### LIST OF TASKS
(a) According to the post on character encoding, what did viewing the source code as hex show at the end of the file?
(b) Explain why the writer of the post on character encoding ran the truncate command on the file before merging the changes.

### EXTRACTED TEXT
Disclaimer: This post isn’t a complete or technically rigorous explanation of UTF-8 decoding. It’s more of a “here’s how I started to wrap my head around it” kind of thing. The Lua code is intentionally simplified — it skips over edge cases like invalid byte sequences, overlong encodings, and error handling. If you’re looking for a formal spec, check out RFC 3629 or the Unicode Standard.

This deeper dive into character encoding came about because I had an issue where Git claimed a change in an edited file where the before and after lines were identical in the GitHub UI, and even locally, comparing diff, there was no visible difference in my IDE.

Viewing the source code as hex showed a line feed at the end of the file, which was not showing in text editors. The original copy did not end with a line feed.

The line feed should be there, but the systems are not greatly tested, and I didn’t want to break something accidentally. It’s old code, and the system’s possibly fragile, so I ran truncate -s -1 file_name, removing the last byte from the file, and merged my changes without the added line feed. This is what sent me down the rabbit hole of how character encoding/decoding works more than I understood already.

I watched a video here: YouTube

And my understanding became this:

There was 7-bit ASCII, which was okay but limited the number of characters available. With more bits came more character sets. As with most things without a standard, things get pretty messy. Consequently, the Unicode Consortium put together a reasonable standard that was backwards compatible with ASCII. Then, after some iterations, UTF-8 was created as an implementation of Unicode.

I wanted to look at character encoding in a lower-level detail, and I’ve been learning Lua, so I decided to try decoding some ASCII in Lua. It was pretty easy and looked something like this.

-- Writes extended part of UTF-8 and original ASCII characters to file. UNCOMMENT TO CREATE THE FILE
-- local file = io.open("ascii", "w")

### RECORDS SUPPLIED
Simulation summary

ZrO2 (space group Pca21) by r2SCAN -> distance from oxygen to the furthest atom in its first coordination sphere 2.265 Å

Simulation summary

| crystal | symmetry | case | method | remark | result |
|---|---|---|---|---|---|
| α-quartz SiO2 | P3221 | B on Si's site next to B on Si's site, charge -1, C1 symmetry, local vibrational mode: the highest of 3, in a phonon gap | RPBE at r2SCAN's lattice | its lab check passed, but had no case like this | harmonic frequency 891 cm^-1 |
| silicon | - | complex formed by a substitutional Te atom and interstitial O (Te$_{Si}$–O$_{i}$), charge +1, Cs symmetry, local vibrational mode: the 2nd highest of 2, mostly of atoms other than the defect's O | RPBE at r2SCAN's lattice | - | harmonic vibrational frequency (64-site supercell, single k-point) 620 cm^-1 |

### SOLUTIONS TO THE PROBLEMS
(a) A line feed, which was not showing in text editors.

(b) The writer did not want to break something accidentally, since the code was old, the system possibly fragile, and the systems not greatly tested. The command removed the last byte from the file, so the changes could be merged without the added line feed.